The bottleneck lies in payment infrastructure. The fees generated by AI entities calling APIs are priced in micropayments (sub-cent levels), which traditional payment systems cannot handle. Routing such micropayments to credit card networks will result in fees exceeding the principal—every transaction would incur a loss. Structurally, agent payments cannot fit into existing card tracks.

Circle aims to fill this gap by launching the "Circle Agent Stack" with USDC as the settlement asset and providing a toolkit to build supporting environments.

  • Agent Wallets: AI autonomously holds and sends USDC within the rules set by humans (e.g., spending limits)
  • Agent Marketplace: A shop where AI procures API services and settles by usage
  • Agent Nanopayments: Instant USDC settlements starting from about $0.000001, with zero Gas fees
  • Circle CLI: A command-line tool for creating wallets and connecting agents
  • Circle Skills: Enabling AI agents to directly call modules of Circle's financial products

Currently, this portion of revenue has also yet to reach a visible stage. The market adoption and revenue recognition path is expected to advance along the following phased roadmap.

2026 (Infrastructure Phase): Building the technical foundation for processing large-scale micropayments. The Arc mainnet will be activated this summer, anchoring the integration of partners with Circle CLI and financial modules.

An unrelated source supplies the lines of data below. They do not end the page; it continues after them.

These calculated values have been blurred a little, so none is exact.

Turning to Ca-site La complexed with F-site O in fluorite calcium difluoride (remark: the host may rearrange around La_Ca–O_F(+2)), the approximate HSE06 hybrid DFT charge-state transition level (2+/+) under the CBM amounts to 8.0 eV.
Approximate r2SCAN+rVV10 with HSE06 band edges valence band offset E_v(MoO3) − E_v(GeS) for a GeS/MoO3 heterobilayer (remark: unreliable, as it has next to no gap; this method failed a lab check: barrier for holes): about -2.7 eV.
Method: approximate r2SCAN (VASP, on a learned potential's structure, cutoff ev: 450, mesh ang: 32, semicore: True); property: segregation energy per defect; structure: a (10-14) GB in Ru (configuration 2) with interstitial C at site 1; value: about -1.91 eV.
For a system consisting of Zr-site Y complexed with a F interstitial defect in baddeleyite (zirconium(IV) oxide) (remark: Y_Zr–F_i can rearrange into a lower defect; F_i can rearrange into a lower defect), the approximate HSE06 hybrid DFT binding energy E_b for Fermi level at the conduction band minimum (> 0 is attractive) is 0.57 eV.
If you need the binding energy E_b for (Cl(O)–F(O))•• formed from Cl(O)• + F(O)• (> 0 is attractive) for Cl on O's site next to F on O's site in monoclinic ZrO2 (P21/c), approximate PBE0 gives about -0.23 eV.
In this work, the upper bound for the barrier height of long-range 3-D migration for In(i) migration in β-gallium sesquioxide (q = +3) (remark: In r2SCAN a form with the displaced host atom further from the guest, or the host further rearranged, lies up to 0.2 eV below the lowest compact form) at the approximate r2SCAN meta-GGA level is about 1.53 eV.
According to approximate HSE06 hybrid DFT, the partition energy in In0.5Ga0.5As relative to InP for a substitutional Se impurity (As or P site) at the In0.5Ga0.5As/InP(001) interface (1.43 x 10^14 cm^-2) equals about 0.0 eV.
The approximate HSE06 hybrid DFT prediction for the maximum E_saddle among steps that move the dopant of vacancy-assisted diffusion of substitutional Y on Ti sites in anatase titanium(IV) oxide (q = -5) (remark: The guest and the vacancy have formal charges of one sign, so they may repel, and be kept together only by the definition) is about 1.83 eV.
Our approximate r2SCAN meta-GGA estimate of the migration barrier within the (0 0 1) plane for B(i) migration in tetragonal tin(II) oxide (q = +1) (remark: r2SCAN's barrier changed by +0.57 eV from the smaller supercell to the larger, so it may not be converged in the cell's size) is about 1.34 eV.
For Bi on BAs(001) (remark: this method failed a lab check: a barrier's change between two contacts on one III–V crystal; this method failed a lab check: a barrier's change between two nitrides or other such compounds on Si or Ge), approximate r2SCAN with HSE06 band edges gives the p-type Schottky barrier as 0.6 eV.
Surrogate-model predictions

1. I-42d CuInS2(101) on I-42d ZnSnP2(101): estimated r²SCAN+rVV10 work of separation 1.21 J/m²
2. beryllium(0001) deposited on lanthanum phosphate (010) (monazite structure): estimated r²SCAN+rVV10 (remark: this method failed a lab check: a work of adhesion's change between two substrates) work of separation 0.51 J/m²
3. Pnma NiGe(001) on Fm-3m Li2Te(110): estimated r²SCAN+rVV10 (remark: this method failed a lab check: work of separation) work of separation 0.64 J/m²
4. I4mm Pb2ZrTiO6(100) [perovskite (110)] on Pnma CaZrO3(100): estimated r²SCAN+rVV10 work of separation 2.92 J/m²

2027 (Regulatory Anchoring Phase): The "GENIUS Act" will formally take effect, providing institutional assurance for enterprises. Exemptions for stablecoin securities and 100% backing by safe assets will be established at the legal level, allowing even conservative enterprise legal teams to trial the USDC payment system internally without risks.

2028 (Commercialization and Monetization Phase): Technical foundations and regulatory legitimacy will be fully aligned. The agent economy will be fully commercialized. Enterprises will grant real spending authority to AI entities, leading to large-scale transactions, and the contributions of Agent Stack will officially reflect in financial report revenue.

Therefore, before traffic-driven revenue is fully realized in 2028, Agent Stack will be more reflected in the stock price as an "expected premium"—this is the capital market's pricing of future market positioning value, rather than a realization of current revenue.